This project focuses on the development of a machine learning model for online payment fraud detection. It includes exploratory data analysis (EDA) and classification using decision tree classifier. The dataset used contains information about various transactions including transaction type, amount, old and new balances, and fraud labels.
- Libraries such as pandas, numpy, plotly, sklearn, matplotlib, and seaborn are imported for data manipulation, visualization, and model training.
- The dataset containing transaction details is loaded.
- Heatmap visualization is used to identify missing values in the dataset.
- Visualization of transaction type distribution.
- Analysis of transaction types and their corresponding amounts.
- Examination of fraudulent transactions distribution.
- Distribution analysis of the 'step' column.
- Joint plot visualization of 'step' and 'amount'.
- Countplot of fraudulent transactions based on transaction type.

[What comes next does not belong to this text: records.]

O -3.436 6.468 5.868
O 1.647 6.468 5.868
Zr -0.17 2.421 6.447
Zr -0.17 7.482 6.447
Zr -2.704 4.783 6.763
Zr 2.378 4.783 6.762
O -0.877 5.779 7.301
O 4.205 5.778 7.301
O 1.121 3.405 7.802
O 1.121 8.465 7.803
O -1.423 3.407 8.014
O -1.424 8.467 8.013
O -3.416 5.776 8.516
O 1.667 5.776 8.515
Zr -0.158 4.766 9.085
Zr -0.158 9.825 9.085
Zr 2.386 2.406 9.407
Zr 2.386 7.466 9.408
O -0.866 1.405 9.928
O -0.866 6.465 9.928
O 1.124 3.774 10.443
O 1.124 8.836 10.444
O -1.415 3.767 10.65
O 3.668 3.768 10.649
O 1.679 6.456 11.149
O -3.404 6.456 11.151
Zr -0.153 2.395 11.726
Zr -0.154 7.456 11.728
Zr -2.694 4.758 12.047
Zr 2.39 4.758 12.049
O -0.863 5.754 12.565
O 4.221 5.755 12.567
O 1.132 3.372 13.076
O 1.133 8.433 13.079
O -1.408 3.388 13.291
O -1.41 8.444 13.29
O -3.414 5.749 13.777
O 1.671 5.753 13.773
Zr -0.142 4.736 14.369
Zr -0.145 9.799 14.373
Zr 2.389 2.368 14.69
Zr 2.397 7.444 14.687
O -0.879 1.361 15.222
O -0.884 6.413 15.216
O 1.133 3.739 15.705
O 1.142 8.813 15.715
O 3.687 3.724 15.931
O -1.401 3.73 15.956
O -3.419 6.416 16.401
O 1.63 6.408 16.358
Zr -0.147 2.36 17.05
Zr -0.142 7.415 17.006
Zr 2.381 4.738 17.291
Zr -2.678 4.732 17.353
O -0.948 5.803 17.921
O 4.126 5.764 17.881
O 1.131 3.402 18.333
O 1.123 8.43 18.346
O -1.393 3.39 18.625
O -1.419 8.418 18.589
O -3.629 5.828 18.938
O 1.561 5.825 18.881
Zr -0.039 4.812 19.729
Zr -0.154 9.758 19.651
Zr 2.354 2.319 19.912
Zr 2.355 7.395 19.976
O -1.445 5.966 20.594
O 3.774 6.036 20.634
O 1.24 3.677 20.954
O -3.828 3.806 20.971
O -1.291 8.594 21.212
O -1.275 3.543 21.279
N 1.165 6.256 21.43
O 1.274 1.257 21.581
Zr 2.613 5.005 22.216
Zr -2.407 4.964 22.277
Zr 0.125 7.634 22.51
Zr 0.1 2.571 22.553
O -1.553 1.486 23.235
O -1.539 6.552 23.223
O -3.681 3.919 23.606
O 1.389 3.916 23.593
O -1.143 3.918 23.895
O 3.935 3.924 23.901
O 0.938 1.508 24.309
O 0.949 6.569 24.304
Zr -2.392 2.546 24.888
Zr 2.699 2.557 24.871
Zr -4.947 4.922 25.184
Zr 0.147 4.936 25.19
O -1.64 5.947 25.815
O 3.441 5.948 25.826
O -3.679 3.559 26.263
O 1.407 3.564 26.257

Relaxed structures from a DFT study of MoO2Cl2 adsorbed on bare TiN(111), ending in Ti

They can include metastable forms and reference structures, such as a clean host or a free molecule. Learned potentials proposed many of the starting structures, and made any amorphous part.

A slab (Cl2MoN36O14Ti48, net moment 2.6 μB), relaxed in r2SCAN+rVV10 with the first 48 atoms held:
101
Lattice="10.3475 0 0 -5.1737 8.9612 0 0 0 29" pbc="T T F"
O 1.725 0 5
O 6.898 0 5
O -0.862 1.494 5
O 4.311 1.494 5
O 1.725 2.987 5
O 6.898 2.987 5
O -0.862 4.481 5
O 4.311 4.481 5
O -3.449 5.974 5
O 1.725 5.974 5
O -0.862 7.468 5
O 4.311 7.468 5
Ti 3.449 0 5.95
Ti 8.623 0 5.95
Ti 0.862 1.494 5.95
Ti 6.036 1.494 5.95
Ti -1.725 2.987 5.95
Ti 3.449 2.987 5.95
Ti 0.862 4.481 5.95
Ti 6.036 4.481 5.95
Ti -1.725 5.974 5.95
Ti 3.449 5.974 5.95
Ti -4.311 7.468 5.95
Ti 0.862 7.468 5.95
N 0 0 7.17
N 5.174 0 7.17
N 2.587 1.494 7.17
N 7.761 1.494 7.17
N 0 2.987 7.17
N 5.174 2.987 7.17
N -2.587 4.481 7.17
N 2.587 4.481 7.17
N 0 5.974 7.17
N 5.174 5.974 7.17
N -2.587 7.468 7.17
N 2.587 7.468 7.17
Ti 1.725 0 8.389
Ti 6.898 0 8.389
Ti -0.862 1.494 8.389
Ti 4.311 1.494 8.389
Ti 1.725 2.987 8.389
Ti 6.898 2.987 8.389
Ti -0.862 4.481 8.389
Ti 4.311 4.481 8.389
Ti -3.449 5.974 8.389
Ti 1.725 5.974 8.389
Ti -0.862 7.468 8.389
Ti 4.311 7.468 8.389
N 8.63 0.013 9.621
N 0.87 1.503 9.631
N 6.042 1.491 9.629
N -1.728 2.996 9.632
N 3.455 2.983 9.628
N 0.857 4.483 9.62
N 6.026 4.481 9.631
N -1.735 5.978 9.621
N 3.454 5.981 9.621
N -4.312 7.477 9.633
N 0.864 7.468 9.62
N -1.72 8.957 9.63
Ti -0.008 2.985 10.835
Ti 2.597 4.465 10.82
Ti -0.031 5.985 10.841
Ti 5.181 5.983 10.835
Ti 2.594 7.503 10.841
Ti 0.004 8.956 10.838
Ti 0.001 0.029 10.879
Ti 2.604 1.493 10.887
Ti 7.77 1.494 10.873
Ti 5.169 2.973 10.884
Ti 7.738 4.499 10.876
Ti -2.59 7.461 10.871
N 1.73 5.972 11.974
N 1.736 0.014 12.084
N 6.895 0.003 12.104
N 4.312 1.5 12.091
N 9.479 1.496 12.092
N 1.738 2.976 12.077
N 6.885 2.987 12.085
N -0.898 4.479 12.072
N 4.319 4.468 12.076
N -3.442 5.985 12.091
N -0.858 7.475 12.103
N 4.333 7.501 12.071
Ti 3.475 0.024 13.184
Ti 0.833 1.499 13.225
Ti 6.011 1.49 13.183
Ti 8.581 2.955 13.173
Ti 0.873 4.498 13.18
Ti 6.055 4.515 13.221
Ti 3.441 5.981 13.179
Ti -4.25 7.493 13.175
Ti 3.423 3.052 13.334
Ti -1.596 5.975 13.3
Ti 0.935 7.356 13.282
Ti 3.398 8.858 13.298
O -0.019 5.938 14.465
O 2.637 7.474 14.466
Mo 2.002 5.509 15.039
Cl 1.543 2.98 15.207
Cl 4.413 4.631 15.207

A slab (Cl2MoN36O14Ti48, net moment 1.4 μB), relaxed in r2SCAN+rVV10 with the first 48 atoms held:
101
Lattice="10.3475 0 0 -5.1737 8.9612 0 0 0 29" pbc="T T F"
O 1.725 0 5
O 6.898 0 5
O -0.862 1.494 5
O 4.311 1.494 5
O 1.725 2.987 5
O 6.898 2.987 5
O -0.862 4.481 5
O 4.311 4.481 5
O -3.449 5.974 5
O 1.725 5.974 5
O -0.862 7.468 5
O 4.311 7.468 5
Ti 3.449 0 5.95
Ti 8.623 0 5.95
Ti 0.862 1.494 5.95
Ti 6.036 1.494 5.95
Ti -1.725 2.987 5.95
Ti 3.449 2.987 5.95
Ti 0.862 4.481 5.95
Ti 6.036 4.481 5.95
Ti -1.725 5.974 5.95
Ti 3.449 5.974 5.95
Ti -4.311 7.468 5.95
Ti 0.862 7.468 5.95
N 0 0 7.17
N 5.174 0 7.17
N 2.587 1.494 7.17
N 7.761 1.494 7.17
N 0 2.987 7.17
N 5.174 2.987 7.17
N -2.587 4.481 7.17
N 2.587 4.481 7.17
N 0 5.974 7.17
N 5.174 5.974 7.17
N -2.587 7.468 7.17
N 2.587 7.468 7.17
Ti 1.725 0 8.389
Ti 6.898 0 8.389
Ti -0.862 1.494 8.389
Ti 4.311 1.494 8.389
Ti 1.725 2.987 8.389
Ti 6.898 2.987 8.389
Ti -0.862 4.481 8.389
Ti 4.311 4.481 8.389
Ti -3.449 5.974 8.389
Ti 1.725 5.974 8.389
Ti -0.862 7.468 8.389
Ti 4.311 7.468 8.389
N 8.631 0.008 9.631
N 0.869 1.485 9.62
N 6.041 1.499 9.628
N -1.725 2.99 9.62
N 3.445 2.985 9.631
N 0.865 4.481 9.617
N 6.026 4.488 9.623
N -1.732 5.979 9.622
N 3.442 5.979 9.627
N -4.311 7.465 9.635
N 0.867 7.476 9.625
N -1.72 8.957 9.631
Ti 7.764 1.497 10.846
Ti 0.004 2.955 10.838
Ti 2.585 4.487 10.842
Ti 7.733 4.47 10.834
Ti 0.001 5.992 10.832
Ti -2.591 7.469 10.842
Ti 5.185 0.009 10.882
Ti 2.58 1.465 10.882
Ti 5.168 2.999 10.862
Ti 5.144 5.974 10.878
Ti 2.581 7.483 10.878
Ti -5.151 8.956 10.884
N -0.851 4.464 11.973
N 1.722 0.006 12.13
N 6.901 0.003 12.093
N -0.864 1.495 12.094
N 4.328 1.508 12.069
N 1.743 2.968 12.069
N 6.895 2.985 12.096
N 4.313 4.486 12.086
N 1.74 5.999 12.075
N 6.862 5.987 12.08
N -0.859 7.484 12.093
N 4.285 7.469 12.089
Ti 3.442 0.041 13.203
Ti 8.616 0.014 13.181
Ti 6.044 1.474 13.189
Ti 3.504 2.986 13.169
Ti 0.861 4.49 13.173
Ti -1.695 5.933 13.19
Ti 3.467 5.958 13.23
Ti 6.004 7.506 13.197
Ti 0.795 1.639 13.293
Ti -1.673 3.101 13.279
Ti 6.137 4.479 13.284
Ti 0.854 7.415 13.267
O 0.056 3.056 14.458
O 7.685 4.465 14.463
Cl -2.608 7.494 15.012
Mo -0.683 4.937 15.064
Cl 1.67 5.947 15.204

A slab (Cl2MoN36O14Ti48), relaxed in rev-vdW-DF2 with the first 48 atoms held:
101
Lattice="10.362 0 0 -5.181 8.9737 0 0 0 29.0406" pbc="T T F"
O 1.727 0 5.007
O 6.908 0 5.007
O -0.863 1.496 5.007
O 4.317 1.496 5.007
O 1.727 2.991 5.007
O 6.908 2.991 5.007
O -0.863 4.487 5.007
O 4.317 4.487 5.007
O -3.454 5.982 5.007
O 1.727 5.982 5.007
O -0.863 7.479 5.007
O 4.317 7.479 5.007
Ti 3.454 0 5.958
Ti 8.635 0 5.958
Ti 0.863 1.496 5.958
Ti 6.045 1.496 5.958
Ti -1.727 2.991 5.958
Ti 3.454 2.991 5.958
Ti 0.863 4.487 5.958
Ti 6.045 4.487 5.958
Ti -1.727 5.982 5.958
Ti 3.454 5.982 5.958
Ti -4.317 7.479 5.958
Ti 0.863 7.479 5.958
N 0 0 7.18
N 5.181 0 7.18
N 2.591 1.496 7.18
N 7.772 1.496 7.18
N 0 2.991 7.18
N 5.181 2.991 7.18
N -2.591 4.487 7.18
N 2.591 4.487 7.18
N 0 5.982 7.18
N 5.181 5.982 7.18
N -2.591 7.479 7.18
N 2.591 7.479 7.18
Ti 1.727 0 8.401
Ti 6.908 0 8.401
Ti -0.863 1.496 8.401
Ti 4.317 1.496 8.401
Ti 1.727 2.991 8.401
Ti 6.908 2.991 8.401
Ti -0.863 4.487 8.401
Ti 4.317 4.487 8.401
Ti -3.454 5.982 8.401
Ti 1.727 5.982 8.401
Ti -0.863 7.479 8.401
Ti 4.317 7.479 8.401
N 3.466 0.014 9.646
N 0.871 1.482 9.641
N 6.05 1.505 9.64
N -1.717 2.982 9.632
N 3.437 2.996 9.645
N 0.859 4.488 9.641
N 6.029 4.489 9.631
N -1.716 6.001 9.634
N 3.442 5.982 9.643
N -4.312 7.475 9.647
N 0.874 7.499 9.646
N 3.467 8.967 9.641
Ti -2.593 4.5 10.78
Ti 5.198 0.036 10.907
Ti 2.588 1.485 10.89
Ti 7.796 1.48 10.88
Ti 0.009 2.968 10.876
Ti 5.146 2.997 10.877
Ti 2.56 4.489 10.908
Ti 0.031 6.012 10.868
Ti 5.155 5.979 10.887
Ti -2.573 7.507 10.872
Ti 2.605 7.482 10.881
Ti -5.167 8.954 10.898
N 6.935 3.002 11.992
N -0.879 4.477 11.989
N -3.447 5.977 12.039
N 6.927 0.026 12.125
N -0.86 1.496 12.12
N 4.338 1.523 12.135
N 1.706 3 12.131
N 4.29 4.49 12.127
N 1.715 5.981 12.142
N -0.842 7.505 12.126
N 4.324 7.464 12.141
N -3.441 8.961 12.148
Ti 3.477 0.011 13.227
Ti 8.659 0.006 13.208
Ti 0.85 1.502 13.203
Ti 3.423 2.99 13.199
Ti 6.102 4.448 13.21
Ti -1.729 5.932 13.193
Ti 3.442 5.978 13.216
Ti 0.902 7.517 13.197
Ti 6.13 1.619 13.315
Ti -1.744 3.038 13.292
Ti 0.7 4.486 13.318
Ti -4.272 7.417 13.259
O -0.913 4.535 14.529
O 6.901 2.953 14.567
Cl -2.44 7.492 15.106
Mo 7.494 4.786 15.208
Cl 5.932 5.151 16.876

A slab (Cl2MoN36O14Ti48), relaxed in vdW-DF2 with the first 48 atoms held:
101
Lattice="10.6041 0 0 -5.3021 9.1834 0 0 0 29.7192" pbc="T T F"
O 1.768 0 5.124
O 7.069 0 5.124
O -0.883 1.531 5.124
O 4.418 1.531 5.124
O 1.768 3.061 5.124
O 7.069 3.061 5.124
O -0.883 4.592 5.124
O 4.418 4.592 5.124
O -3.535 6.122 5.124
O 1.768 6.122 5.124
O -0.883 7.653 5.124
O 4.418 7.653 5.124
Ti 3.534 0 6.098
Ti 8.837 0 6.098
Ti 0.883 1.531 6.098
Ti 6.186 1.531 6.098
Ti -1.768 3.061 6.098
Ti 3.534 3.061 6.098
Ti 0.883 4.592 6.098
Ti 6.186 4.592 6.098
Ti -1.768 6.122 6.098
Ti 3.534 6.122 6.098
Ti -4.418 7.653 6.098
Ti 0.883 7.653 6.098
N 0 0 7.348
N 5.302 0 7.348
N 2.651 1.531 7.348
N 7.953 1.531 7.348
N 0 3.061 7.348
N 5.302 3.061 7.348
N -2.651 4.592 7.348
N 2.651 4.592 7.348
N 0 6.122 7.348
N 5.302 6.122 7.348
N -2.651 7.653 7.348
N 2.651 7.653 7.348
Ti 1.768 0 8.597
Ti 7.069 0 8.597
Ti -0.883 1.531 8.597
Ti 4.418 1.531 8.597
Ti 1.768 3.061 8.597
Ti 7.069 3.061 8.597
Ti -0.883 4.592 8.597
Ti 4.418 4.592 8.597
Ti -3.535 6.122 8.597
Ti 1.768 6.122 8.597
Ti -0.883 7.653 8.597
Ti 4.418 7.653 8.597
N 3.543 0.006 9.868
N 0.889 1.521 9.857
N 6.189 1.539 9.858
N -1.76 3.056 9.854
N 3.522 3.068 9.865
N 0.879 4.596 9.863
N 6.178 4.595 9.859
N -1.761 6.137 9.866
N 3.53 6.121 9.865
N -4.408 7.646 9.871
N 0.892 7.668 9.867
N 3.546 9.178 9.857
Ti -2.651 4.605 11.04
Ti 5.319 0.033 11.146
Ti 2.647 1.516 11.12
Ti 7.97 1.516 11.122
Ti 0.012 3.049 11.125
Ti 5.271 3.073 11.132
Ti 0.029 6.149 11.119
Ti 2.672 7.657 11.121
Ti -5.285 9.164 11.129
Ti 2.615 4.597 11.154
Ti 5.29 6.11 11.15
Ti -2.625 7.669 11.154
N 7.089 3.073 12.275
N -0.899 4.586 12.283
N 7.09 0.015 12.391
N -0.879 1.522 12.377
N 4.441 1.569 12.386
N 1.751 3.071 12.4
N 4.401 4.59 12.411
N -3.527 6.117 12.385
N 1.759 6.12 12.416
N 4.413 7.635 12.399
N -0.873 7.666 12.435
N -3.519 9.174 12.431
Ti 8.867 0 13.501
Ti 3.583 0.05 13.522
Ti 0.867 1.543 13.488
Ti 3.503 3.064 13.491
Ti 3.529 6.11 13.517
Ti 0.924 7.681 13.485
Ti 6.258 1.615 13.605
Ti -1.766 3.058 13.595
Ti 0.719 4.585 13.65
Ti 6.275 4.551 13.581
Ti -1.787 6.028 13.59
Ti 6.174 7.635 13.558
O 7.064 2.873 14.903
O -0.875 4.579 14.892
Cl -2.596 7.908 15.408
Mo 7.801 4.569 15.678
Cl 6.69 5.249 17.62

A slab (Cl2MoN36O14Ti48), relaxed in rev-vdW-DF2 with the first 48 atoms held:
101
Lattice="10.362 0 0 -5.181 8.9737 0 0 0 29.0406" pbc="T T F"
O 1.727 0 5.007
O 6.908 0 5.007
O -0.863 1.496 5.007
O 4.317 1.496 5.007
O 1.727 2.991 5.007
O 6.908 2.991 5.007
O -0.863 4.487 5.007
O 4.317 4.487 5.007
O -3.454 5.982 5.007
O 1.727 5.982 5.007
O -0.863 7.479 5.007
O 4.317 7.479 5.007
Ti 3.454 0 5.958
Ti 8.635 0 5.958
Ti 0.863 1.496 5.958
Ti 6.045 1.496 5.958
Ti -1.727 2.991 5.958
Ti 3.454 2.991 5.958
Ti 0.863 4.487 5.958
Ti 6.045 4.487 5.958
Ti -1.727 5.982 5.958
Ti 3.454 5.982 5.958
Ti -4.317 7.479 5.958
Ti 0.863 7.479 5.958
N 0 0 7.18
N 5.181 0 7.18
N 2.591 1.496 7.18
N 7.772 1.496 7.18
N 0 2.991 7.18
N 5.181 2.991 7.18
N -2.591 4.487 7.18
N 2.591 4.487 7.18
N 0 5.982 7.18
N 5.181 5.982 7.18
N -2.591 7.479 7.18
N 2.591 7.479 7.18
Ti 1.727 0 8.401
Ti 6.908 0 8.401
Ti -0.863 1.496 8.401
Ti 4.317 1.496 8.401
Ti 1.727 2.991 8.401
Ti 6.908 2.991 8.401
Ti -0.863 4.487 8.401
Ti 4.317 4.487 8.401
Ti -3.454 5.982 8.401
Ti 1.727 5.982 8.401
Ti -0.863 7.479 8.401
Ti 4.317 7.479 8.401
N 8.643 0.008 9.644
N 0.871 1.485 9.635
N 6.049 1.502 9.642
N -1.728 2.993 9.635
N 3.45 2.988 9.644
N 0.867 4.487 9.633
N 6.034 4.495 9.638
N -1.734 5.987 9.637
N 3.448 5.988 9.641
N 0.868 7.488 9.64
N 6.044 7.475 9.648
N -1.72 8.97 9.644
Ti 0.006 2.958 10.849
Ti 7.746 4.476 10.849
Ti 0.002 6.001 10.848
Ti 5.194 0.01 10.897
Ti 2.588 1.468 10.893
Ti 7.773 1.496 10.863
Ti 5.173 3.007 10.878
Ti 2.594 4.492 10.856
Ti 5.152 5.981 10.896
Ti -2.595 7.482 10.854
Ti 2.585 7.496 10.89
Ti -5.164 8.965 10.896
N -0.853 4.475 11.994
N 4.334 1.509 12.095
N 9.495 1.495 12.115
N 1.75 2.973 12.086
N 6.906 2.985 12.115
N 4.322 4.491 12.122
N 1.742 6.004 12.094
N 6.871 5.995 12.097
N -0.859 7.494 12.114
N 4.291 7.48 12.118
N 1.728 8.972 12.123
N 1.722 0.009 12.151
Ti 3.445 0.03 13.217
Ti 8.627 0.012 13.194
Ti 6.051 1.478 13.199
Ti 3.503 2.984 13.181
Ti 0.855 4.489 13.184
Ti -1.712 5.948 13.203
Ti 3.466 5.966 13.233
Ti -4.337 7.512 13.213
Ti 0.792 1.648 13.303
Ti -1.67 3.106 13.285
Ti 6.161 4.479 13.297
Ti 0.856 7.42 13.276
O 0.066 3.046 14.503
O 7.7 4.471 14.505
Cl -2.622 7.524 15.042
Mo -0.688 4.911 15.096
Cl 1.678 5.934 15.218

A slab (Cl2MoN36O14Ti48), relaxed in vdW-DF2 with the first 48 atoms held:
101
Lattice="10.6041 0 0 -5.3021 9.1834 0 0 0 29.7192" pbc="T T F"
O 1.768 0 5.124
O 7.069 0 5.124
O -0.883 1.531 5.124
O 4.418 1.531 5.124
O 1.768 3.061 5.124
O 7.069 3.061 5.124
O -0.883 4.592 5.124
O 4.418 4.592 5.124
O -3.535 6.122 5.124
O 1.768 6.122 5.124
O -0.883 7.653 5.124
O 4.418 7.653 5.124
Ti 3.534 0 6.098
Ti 8.837 0 6.098
Ti 0.883 1.531 6.098
Ti 6.186 1.531 6.098
Ti -1.768 3.061 6.098
Ti 3.534 3.061 6.098
Ti 0.883 4.592 6.098
Ti 6.186 4.592 6.098
Ti -1.768 6.122 6.098
Ti 3.534 6.122 6.098
Ti -4.418 7.653 6.098
Ti 0.883 7.653 6.098
N 0 0 7.348
N 5.302 0 7.348
N 2.651 1.531 7.348
N 7.953 1.531 7.348
N 0 3.061 7.348
N 5.302 3.061 7.348
N -2.651 4.592 7.348
N 2.651 4.592 7.348
N 0 6.122 7.348
N 5.302 6.122 7.348
N -2.651 7.653 7.348
N 2.651 7.653 7.348
Ti 1.768 0 8.597
Ti 7.069 0 8.597
Ti -0.883 1.531 8.597
Ti 4.418 1.531 8.597
Ti 1.768 3.061 8.597
Ti 7.069 3.061 8.597
Ti -0.883 4.592 8.597
Ti 4.418 4.592 8.597
Ti -3.535 6.122 8.597
Ti 1.768 6.122 8.597
Ti -0.883 7.653 8.597
Ti 4.418 7.653 8.597
N 8.843 0.007 9.864
N 0.888 1.522 9.855
N 6.19 1.535 9.861
N -1.769 3.064 9.856
N 3.529 3.059 9.864
N 0.885 4.592 9.854
N 6.178 4.598 9.861
N -1.774 6.127 9.861
N 3.528 6.126 9.863
N -4.415 7.648 9.871
N 0.887 7.659 9.863
N -1.763 9.176 9.868
Ti 2.642 1.499 11.141
Ti 7.955 1.532 11.099
Ti 0.002 3.028 11.105
Ti 5.293 3.076 11.126
Ti 2.649 4.597 11.1
Ti 7.925 4.579 11.103
Ti 0.002 6.142 11.099
Ti 5.273 6.117 11.146
Ti -2.656 7.654 11.11
Ti 2.643 7.666 11.149
Ti -5.28 9.173 11.141
Ti 5.314 0.007 11.15
N -0.874 4.574 12.279
N 1.764 0.003 12.436
N 7.071 0 12.396
N 4.436 1.547 12.368
N 9.719 1.528 12.39
N 1.788 3.041 12.366
N 7.065 3.055 12.395
N 4.421 4.595 12.394
N 1.782 6.144 12.384
N 7.031 6.136 12.389
N -0.882 7.67 12.409
N 4.387 7.652 12.391
Ti 8.831 0.023 13.486
Ti 3.529 0.057 13.523
Ti 6.199 1.51 13.498
Ti 3.592 3.053 13.479
Ti 0.877 4.599 13.498
Ti -1.729 6.075 13.527
Ti 3.56 6.098 13.544
Ti 6.14 7.693 13.516
Ti 0.818 1.683 13.612
Ti -1.719 3.16 13.616
Ti 6.295 4.583 13.615
Ti 0.875 7.602 13.595
O 0.066 3.101 14.802
O 7.877 4.564 14.813
Cl -2.723 7.739 15.387
Mo -0.689 5.036 15.461
Cl 1.758 6.138 15.606
Mg 7.99 7.445 15.838
S 1.7 4.035 16.317
S 5.779 7.589 7.688
Mg 7.282 12.294 8.508
Y 3.462 8.359 8.729
Y 4.14 12.314 8.694
S 0.824 8.655 8.915
S 3.545 14.817 9.193
Y 0.999 14.014 9.343
Y 5.859 5.691 9.475
Y 7.006 9.104 9.49
S 0.769 0.333 9.579
Y 6.131 15.555 9.703
Y 3.324 0.975 9.977
S 3.328 6.122 10.069
Mg 5.869 2.677 10.54
Y 1.378 10.715 10.635
Y 0.157 2.662 10.804
Y 0.855 6.842 10.936
Mg 4.506 10.53 11.041
S 6.962 7.182 11.384
Y 7.04 12.337 11.604
Y 1.765 9.174 16.59
S 4.352 9.996 16.632
Y 6.873 1.042 16.771
Y 6.961 10.795 16.908
Y 7.882 4.475 17.006
S 0.812 11.641 17.011
Y 3.413 12.434 17.255
S 4.309 1.463 17.392
Mg 6.019 14.175 17.736
Y 1.674 1.9 17.962
Y 2.335 5.963 18.088
Y 0.365 14.047 18.1
Mg 5.393 5.976 18.328
S 7.888 2.492 18.821
Y 7.932 7.724 18.872
Y 4.3 9.244 19.127
Y 3.471 15.543 19.106
Y 5.314 2.977 19.278
S 1.734 8.332 19.291
Y 0.681 10.804 19.495
S 6.883 10.001 19.676
Y 6.318 12.505 20.182
Mg 3.16 12.504 20.393

A (132) slab (8 Mg, 16 S and 32 Y atoms), relaxed in PBEsol:
56
Lattice="8.7623 0 0 -3.4736 14.7517 0 0 0 25.6572" pbc="T T F"
Y 2.297 9.873 7.951
S -0.194 10.682 8.189
Mg 4.672 0.568 8.269
Y 1.504 0.63 8.572
S 0.873 3.19 8.61
S 6.002 4.905 8.651
Y 7.067 2.452 8.901
Y 6.077 11.39 9.044
Y 3.443 3.996 9.083
Y -0.208 5.548 9.104
S 3.362 11.894 9.184
Mg 2.34 7.197 9.37
Y 5.367 7.398 9.473
Y 0.806 12.436 9.96
Y -0.142 8.981 10.344
Y 3.961 14.154 10.544
S 6.039 9.557 10.91
Mg -1.738 13.993 11.205
Y 4.36 1.18 11.299
Y 6.006 4.477 11.435
Y 3.426 10.158 11.422
S 6.957 1.948 11.495
Y 0.792 2.811 11.467
S 3.423 3.643 11.696
S 0.846 10.742 12.066
Mg -0.181 6.244 12.198
Y 2.948 6.217 12.187
Y -1.699 11.28 12.672
Y 6.002 7.907 12.985
Mg 4.484 12.944 13.459
Y 1.355 12.97 13.471
S 3.457 8.445 13.591
S 4.354 0.792 13.961
Y 6.985 1.624 14.19
S 0.819 2.487 14.162
Y 0.877 9.029 14.236
Y -1.703 14.711 14.223
Y 3.416 3.256 14.359
Mg 6.041 5.194 14.452
S -1.736 9.631 14.748
Y 0.342 5.033 15.113
Y 4.444 10.206 15.313
Y 3.497 6.751 15.697
Y -1.064 11.789 16.184
Mg 1.963 11.99 16.288
S 0.941 7.294 16.473
Y 4.333 0.439 16.574
Y -1.774 7.797 16.613
Y 4.511 13.639 16.553
Y 0.709 1.983 16.757
S 6.903 1.246 17.047
S -1.699 14.282 17.006
Y 6.273 3.805 17.085
Mg 3.105 3.868 17.388
S 4.497 8.505 17.468
Y 2.006 9.314 17.706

- Correlation between features and the 'isFraud' column is checked.
- Categorical features are transformed into numerical values.
- 'isFraud' column values are converted to 'No Fraud' and 'Fraud' labels.
- Data is split into training and testing sets.
- A decision tree classifier is trained using the training data.
- Predictions are made using the trained model for sample features.
The decision tree classifier achieves a high accuracy of 90+ % in detecting fraudulent transactions. The model shows promising results in identifying potential fraud in online payment transactions.